# SOURCE EXTRACT

===============

User:Jalopeura/GSOC2010Application

From Apertium
Jump to navigation Jump to search

Sean Healy Gmail username: sean.max Hotmail username: jalopeura

I am a Masters student in Natural Language Processing; I will defend my thesis in June 2011. I am interested in doing a GSOC project for Apertium because I would like to see how other people are doing machine translation.

I am a native speaker of English, and have the following other language skills appropriate to my project idea:

French: Minored in it, good explicit knowledge of grammar, but until recently not much practice in speaking it with native speakers. However, I have been studying in France for the last six months and steadily improving.

Portuguese (Brazilian): Lived for three years with a Brazilian roommate while taking Portuguese classes; we spoke mostly Portuguese in the apartment.

As far as programming, I know both Perl and PHP. I was a professional programmer for eight years before returning to school, and have experience with additional technologies, but these seem the most relevant to the project.

I have participated, both through mailing list discussions and code contributions, to multiple Perl modules. I have also been following the development of the Haiku operating system. I have not yet contributed any code to the project, but I have done programming in the OS.

===============

# TO DO
According to the Apertium project application above, for how many years did the applicant work as a professional programmer before returning to school?

===============

Ti 0.41 8.7 6
N 2.49 9.11 6
Ti 4.56 9.53 6
N 6.63 9.94 6
Ti 8.7 10.36 6
Ti 0 0 8.11
N 2.07 0.41 8.11
Ti 4.14 0.83 8.11
N 6.21 1.24 8.11
Ti 8.28 1.66 8.11
N 10.36 2.07 8.11
Ti 1.66 2.49 8.11
N 3.73 2.9 8.11
Ti 5.8 3.31 8.11
N 7.87 3.73 8.11
Ti 9.94 4.14 8.11
N 1.24 4.56 8.11
Ti 3.31 4.97 8.11
N 5.38 5.38 8.11
Ti 7.46 5.8 8.11
N 9.53 6.21 8.11
Ti 0.83 6.63 8.11
N 2.9 7.04 8.11
Ti 4.97 7.46 8.11
N 7.04 7.87 8.11
Ti 9.11 8.28 8.11
N 0.41 8.7 8.11
Ti 2.49 9.11 8.11
N 4.56 9.53 8.11
Ti 6.63 9.94 8.11
N 8.7 10.36 8.11
Ti 0.416 8.7 10.136
Ti 2.09 0.403 10.239
Ti 6.186 1.236 10.211
N 8.279 1.652 10.239
Ti 10.359 2.062 10.208
N 1.659 2.487 10.242
Ti 3.737 2.877 10.212
N 5.798 3.316 10.237
Ti 7.865 3.727 10.217
N 9.942 4.141 10.238
Ti 1.248 4.565 10.212
N 3.315 4.971 10.242
Ti 5.379 5.402 10.21
N 7.459 5.799 10.241
Ti 9.533 6.23 10.24
Ti 2.91 7.063 10.236
Ti 7.022 7.863 10.209
Ti 4.549 9.529 10.211
N 6.627 9.939 10.245
Ti 8.709 10.346 10.238
N 4.139 0.824 10.269
N 0.833 6.632 10.255
N 4.97 7.459 10.268
N 9.109 8.285 10.253
N 2.482 9.114 10.258
N 0.007 10.768 10.254
Ti 8.272 1.651 12.228
Ti 1.678 2.483 12.234
Ti 5.8 3.303 12.23
Ti 9.924 4.143 12.229
Ti 3.33 4.988 12.232
Ti 7.461 5.782 12.235
Ti 6.617 9.956 12.238
Ti 10.741 0.101 12.276
N 6.223 1.248 12.331
N 3.726 2.92 12.328
N 5.391 5.367 12.326
Ti 0.846 6.525 12.275
N 7.069 7.872 12.325
Ti 9.016 8.264 12.274
Ti 2.602 9.139 12.283
N 4.547 9.529 12.298
N 2.046 0.396 12.358
N 10.357 2.061 12.364
N 7.868 3.719 12.376
N 1.243 4.566 12.367
N 9.537 6.224 12.397
N 2.874 7.054 12.361
N 8.71 10.345 12.394
Ti 4.14 0.858 12.48
Ti 4.977 7.425 12.471
Cl 0.394 8.701 13.868
Cl 4.154 0.852 14.792
Cl 5.024 7.45 14.783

===============

# RESULT
Eight years.